WHAT IS EXPECTED.
Wherever the word "biaxial" appears in a line of the data, that line should be copied.

[DATASET ENTRIES — start]

Computed values

Calculations on PdAg (P-6m2, hexagonal) with optB88-vdW yield a cell volume per atom of 16 Å³/atom.

Calculations on LiScNiSi (F-43m, cubic) with DFT-r2SCAN yield a cell volume per atom of 13 Å³/atom.

Calculations on Lu2CuAu (Fm-3m, cubic) with PET-OMat-S (machine-learned potential) yield a cell volume per atom of 21 Å³/atom.

With HISS, we obtain for Cu2TlAlSeS3 (P1) a cell volume per atom of 21 Å³/atom.

With optPBE-vdW, we obtain for Sn3Se4Te2 (C2/m, monoclinic) a cell volume per atom of 30 Å³/atom.

With optPBE-vdW, we obtain for MgZnSe2 (R3m, rhombohedral) (+1.5% biaxial strain in the (0001) plane) a cell volume per atom of 26 Å³/atom.

With MACE-MPA-0 (machine-learned potential), we obtain for Y2Sc2Se3S (Pm, monoclinic) a cell volume per atom of 22 Å³/atom.

With DFT-r2SCAN, we obtain for BaCa3Be2N4 (Amm2) a cell volume per atom of 16 Å³/atom.

With DFT-r2SCAN, we obtain for V5W3 (Cmmm, orthorhombic) a cell volume per atom of 14 Å³/atom.

With SG4, we obtain for TaTiSi2 (Amm2, orthorhombic) a cell volume per atom of 15 Å³/atom.

With MS0, we obtain for tetragonal AgGaS2 (-3% biaxial strain in the (001) plane) a cell volume per atom of 21 Å³/atom. As measured, unstrained AgGaS2 (I-42d) has a volume of 21.30 Å³/atom (diffraction).

Calculations on Hf3ZrV4Ge4 (I4mm, tetragonal) with HSE12 yield a cell volume per atom of 16 Å³/atom.

With DFT-PBEsol, we obtain for RbCl (P6_3/mmc, hexagonal) a cell volume per atom of 35 Å³/atom. Measurements on RbCl (Fm-3m) find a volume of 35.60 Å³/atom (diffraction).

With r2SCAN+SOC, we obtain for TiAuCuZn (F-43m, cubic) a cell volume per atom of 15 Å³/atom.

With r2SCAN+D3(BJ), we obtain for Ta5W (C2/m, monoclinic) a cell volume per atom of 17 Å³/atom.

Calculations on Y3AsS2 (P-3m1, trigonal) with r2SCAN+D3(BJ) yield a cell volume per atom of 22 Å³/atom.

Calculations on GeSi3 (P-4m2, tetragonal) (+1.6% uniaxial strain along [100]) with GFN1-xTB (tight binding) yield a cell volume per atom of 23 Å³/atom.

Calculations on Ag2CuTaTe4 (P-42m) (at 1.5 GPa) with DFT-PBEsol yield a cell volume per atom of 28 Å³/atom.

Calculations on kesterite-type Cu2ZnGeS4 with r2SCAN+rVV10 yield a cell volume per atom of 18 Å³/atom.

Calculations on CuTi2As3 (P-4m2) with DFT-PBEsol yield a cell volume per atom of 16 Å³/atom.

Calculations on B3Al2N3P2 (R3m, rhombohedral) with DFT-r2SCAN yield a cell volume per atom of 11 Å³/atom.

With DFT-HSE06, we obtain for Ti3C2N (P-3m1, trigonal) a cell volume per atom of 10 Å³/atom.

With DFT-r2SCAN, we obtain for Mg3Y2Lu (P4/mmm, tetragonal) a cell volume per atom of 27 Å³/atom.

With DFT-PBEsol, we obtain for VNO (P2_1/c, monoclinic) a cell volume per atom of 9 Å³/atom.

[DATASET ENTRIES — finish]

EXERCISE SOLUTION.
With optPBE-vdW, we obtain for MgZnSe2 (R3m, rhombohedral) (+1.5% biaxial strain in the (0001) plane) a cell volume per atom of 26 Å³/atom.
With MS0, we obtain for tetragonal AgGaS2 (-3% biaxial strain in the (001) plane) a cell volume per atom of 21 Å³/atom. As measured, unstrained AgGaS2 (I-42d) has a volume of 21.30 Å³/atom (diffraction).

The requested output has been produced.